§ Description of the task
Produce an exact copy of the first line of the data below and each line after it, please, up to and including the one with "Computed values".

"""

{"compound": "In2GeTe", "space_group": "I-42d, #122", "method": "evGW0", "computed E_gap [eV]": 0.48}
{"compound": "Ti2NaN3", "space_group": "I4/mmm, #139", "method": "r2SCAN", "formation energy from the elements [eV atom⁻¹]": -1.48}
{"compound": "BaNb2O6", "space_group": "Pmma", "method": "HSE06", "computed E_gap [eV]": 3.27, "experiment": "BaNb2O6 (C2221): band gap = 3.77 eV (powder, diffuse reflectance)"}
{"compound": "grossite Al4CaO7", "system": "wavelength: 193, thickness: 2000, diameter: 80, bias: 5, gap: HSE06, bands: semilocal, hole mobility: 1.5", "method": "a device simulation on DFT inputs", "remark": "with an input set by hand", "hole mobility in the photodiode [cm²/Vs]": 1.5}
With transition-state theory on HSE06-D3(BJ)//r²SCAN+rVV10 (no better than guessing on published processes), we obtain for the initial uptake of Si2H6 with no inhibitor on bare Si(100), with buckled dimers (p(2×2)) versus methylated amorphous SiO2 (a model of SiOCH), with 2.8 Si-CH3 and 1.4 OH per nm² (precursor at 10 Pa) (remark: r2SCAN+rVV10 missed its lab check on sticking probabilities; first steps on ideal surfaces, not a film's selectivity; one patch of a glass that a learned potential made; the slab may have a lower form; this approach missed its lab check on selectivity) a log10 of the uptake rate on bare Si over that on SiOCH (400 °C) of 11.5.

Computed values

SevenNet-l3i5+D3(BJ) (machine-learned potential) run on tetragonal O6 Pb2 Sn1 Ti1 [P4/mmm] finished: lowest optical phonon at the zone centre (negative if imaginary) = -173.1 cm⁻¹
GGA-PBEsol run on AgLiCl2 [R-3m], +0.5% uniaxial strain along [0001] finished: volume = 19 Å³ per atom
r2SCAN0 run on stishovite (SiO2) [P42/mnm] finished: calculated band gap = 8.9 eV; vs lab value: optical gap = 8.75 eV (single crystal, 290 K, optical absorption threshold)
r²SCAN run on WTaIrPt [Pmm2] finished: formation energy = -0.4 eV per atom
Calculated properties

At the DD-RSH-CAM with spin-orbit coupling level, Rb4K4I7Br (space group P-43m) shows a computed band gap of 5.79 eV.
At the r²SCAN+rVV10 level, RaBeSe2 (space group C2/m) shows a computed band gap of 2.64 eV.
According to DD-r²SCANH with spin-orbit coupling, HfOS (space group P213, No. 198) has a computed band gap of 4.19 eV.
At the hybrid DFT (HSE06) level, Ge5O8F4 (space group P2/m) shows a computed band gap of 4.25 eV.
At the DD-RSH-CAM with spin-orbit coupling level, Pb2ZnTeO6 (space group Fm-3m) shows a computed band gap of 3.61 eV.
According to DFT (r2SCAN), ordered LiBa0.5Ca0.5H3 (space group I-42m, No. 121) has a computed band gap of 2.60 eV.
At the HSE06+D3 level, TaS2I2 (space group C2/m, No. 12) shows a computed band gap of 2.16 eV.
At the hybrid DFT (HSE06) level, CrMoO6 (space group C2, No. 5) shows a computed band gap of 3.32 eV.
At the GW (G0W0 from r²SCAN) level, BaHf(BO3)2 (space group R-3, No. 148) shows a computed band gap of 7.74 eV.
At the hybrid DFT (HSE06) level, BeAl2O4 (space group P-3m1, No. 164) shows a computed band gap of 8.36 eV. Measurements on BeAl2O4 (chrysoberyl, Pnma) find a band gap of 9.0 eV (single crystal).
At the DD-r²SCANH with spin-orbit coupling level, 3R-CuGaO2 shows a computed band gap of 2.90 eV. Experimentally, it has a band gap of 2.55 eV (powder, optical absorption).
According to GW (G0W0 from r²SCAN), Li3TaTe4 (space group P-43m) (start: r²SCAN) has a computed band gap of 3.23 eV.
At the DD-r²SCANH level, alpha-BeSO4 shows a computed band gap of 12.05 eV.
At the DD-r²SCANH level, K4Ti2(PO4)F9 (space group P21/c, No. 14) shows a computed band gap of 7.83 eV.
At the an optimally tuned hybrid with spin-orbit coupling level, Ba3Sc2O5I2 (space group I4/mmm, No. 139) shows a computed band gap of 5.99 eV.
According to r²SCAN+rVV10, CuKrI (space group P4/nmm, No. 129) has a computed band gap of 2.60 eV.
According to DD-RSH-CAM with spin-orbit coupling, zinc-blende ZnS has a computed band gap of 4.06 eV. Experiment gives it a band gap of 3.7 eV (295 K, optical transmission).
According to hybrid DFT (HSE06), Na2O2 (space group P63/mmc, No. 194) has a computed band gap of 3.89 eV.
At the r²SCAN+rVV10 level, LiCe2Os (space group Fm-3m) shows a computed band gap of 0.00 eV.
At the DFT (r2SCAN) level, LuTaO4 (space group I41/a, No. 88) shows a computed band gap of 4.87 eV.
At the r²SCAN+rVV10 level, Na2PbCl6 (space group R-3, No. 148) shows a computed band gap of 2.10 eV.
At the r²SCAN+rVV10 level, Zn3(AsO4)2·8H2O (space group C2/m) shows a computed band gap of 3.97 eV.
According to hybrid DFT (HSE06), NbO2F (space group Amm2) has a computed band gap of 3.25 eV. Experimentally, NbO2F (alloy, Pm-3m) has a band gap of 3.1 eV (diffuse reflectance).
According to hybrid DFT (HSE06), Cs2PdCl2F2 (space group Cmmm, No. 65) has a computed band gap of 3.47 eV.
At the hybrid DFT (HSE06) level, K2SrBr3Cl (space group Pnnm, No. 58) shows a computed band gap of 5.56 eV.
According to DFT (r2SCAN), Eu2ThO4Se (space group P4/mmm, No. 123) has a computed band gap of 0.00 eV.
According to hybrid DFT (HSE06), Cs2PdP2 (space group Cmcm, No. 63) has a computed band gap of 1.50 eV.
At the hybrid DFT (HSE06) level, Lu6WO12 (space group R-3, No. 148) shows a computed band gap of 4.34 eV.
At the DD-r²SCANH level, Si2O(PO4)2 (space group R-3m, No. 166) shows a computed band gap of 9.52 eV.
According to DD-r²SCANH, LiClO2 (space group P42/ncm) has a computed band gap of 6.71 eV.
According to hybrid DFT (HSE06), Ge2OS (space group P21, No. 4) has a computed band gap of 2.37 eV.
According to DFT (r2SCAN), Na4(O2)(OH)2 (space group Cm, No. 8) has a computed band gap of 2.66 eV.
Calculated properties

copper aluminum diselenide (101) deposited on hexagonal boron nitride (0001) by r2SCAN+rVV10 -> work of separation (WoS) 0.22 J/m2, shortest interatomic distance across the interface 3.30 Å, interfacial dipole shift 0.06 eV
Pm-3n V3Si(100) on I4/mmm MoSi2(001) by r2SCAN+rVV10 -> work of separation (WoS) 4.52 J/m2, shortest interatomic distance across the interface 2.34 Å, contact potential difference Φ(film) − Φ(substrate) -0.97 eV
Zn$_{0.75}$Mg$_{0.25}$S$_{0.125}$Se$_{0.875}$/Hg$_{0.6875}$Zn$_{0.3125}$S$_{0.75}$Se$_{0.25}$ grown on Zn$_{0.75}$Cd$_{0.25}$Se(001) by HSE06 + spin-orbit coupling -> conduction band discontinuity ΔE$_c$ (positive if higher in the second layer) -1.392 eV, valence band discontinuity ΔE$_v$ (positive if higher in the first layer) -0.267 eV, calculated E$_g$(first layer) 2.526 eV, calculated E$_g$(second layer) 0.868 eV
Sc$_3$Si$_5$/CdZnTe$_2$(001) stack by r2SCAN -> interfacial energy -0.14 J/m2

DFT results

NbWNi2Ge2 (Pmn21) was studied in r2SCAN meta-GGA, where its mean W–neighbor distance (16 nearest neighbors) equals 2.934 Å.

Task: estimate the r2SCAN+SOC result for the strontium gold silicide SrAuSi2 (space group Cmcm) (remark: doubtful: it includes the strain energy of another functional's geometry).
Answer: enthalpy of formation -0.50 eV/atom

Q: What does MACE-MPA-0 (machine-learned potential) give for intermetallic LiSc2Ni (space group P4/mmm)?
A: The enthalpy of formation is -0.19 eV/atom.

"""

§ Exercise output
{"compound": "In2GeTe", "space_group": "I-42d, #122", "method": "evGW0", "computed E_gap [eV]": 0.48}
{"compound": "Ti2NaN3", "space_group": "I4/mmm, #139", "method": "r2SCAN", "formation energy from the elements [eV atom⁻¹]": -1.48}
{"compound": "BaNb2O6", "space_group": "Pmma", "method": "HSE06", "computed E_gap [eV]": 3.27, "experiment": "BaNb2O6 (C2221): band gap = 3.77 eV (powder, diffuse reflectance)"}
{"compound": "grossite Al4CaO7", "system": "wavelength: 193, thickness: 2000, diameter: 80, bias: 5, gap: HSE06, bands: semilocal, hole mobility: 1.5", "method": "a device simulation on DFT inputs", "remark": "with an input set by hand", "hole mobility in the photodiode [cm²/Vs]": 1.5}
With transition-state theory on HSE06-D3(BJ)//r²SCAN+rVV10 (no better than guessing on published processes), we obtain for the initial uptake of Si2H6 with no inhibitor on bare Si(100), with buckled dimers (p(2×2)) versus methylated amorphous SiO2 (a model of SiOCH), with 2.8 Si-CH3 and 1.4 OH per nm² (precursor at 10 Pa) (remark: r2SCAN+rVV10 missed its lab check on sticking probabilities; first steps on ideal surfaces, not a film's selectivity; one patch of a glass that a learned potential made; the slab may have a lower form; this approach missed its lab check on selectivity) a log10 of the uptake rate on bare Si over that on SiOCH (400 °C) of 11.5.

Computed values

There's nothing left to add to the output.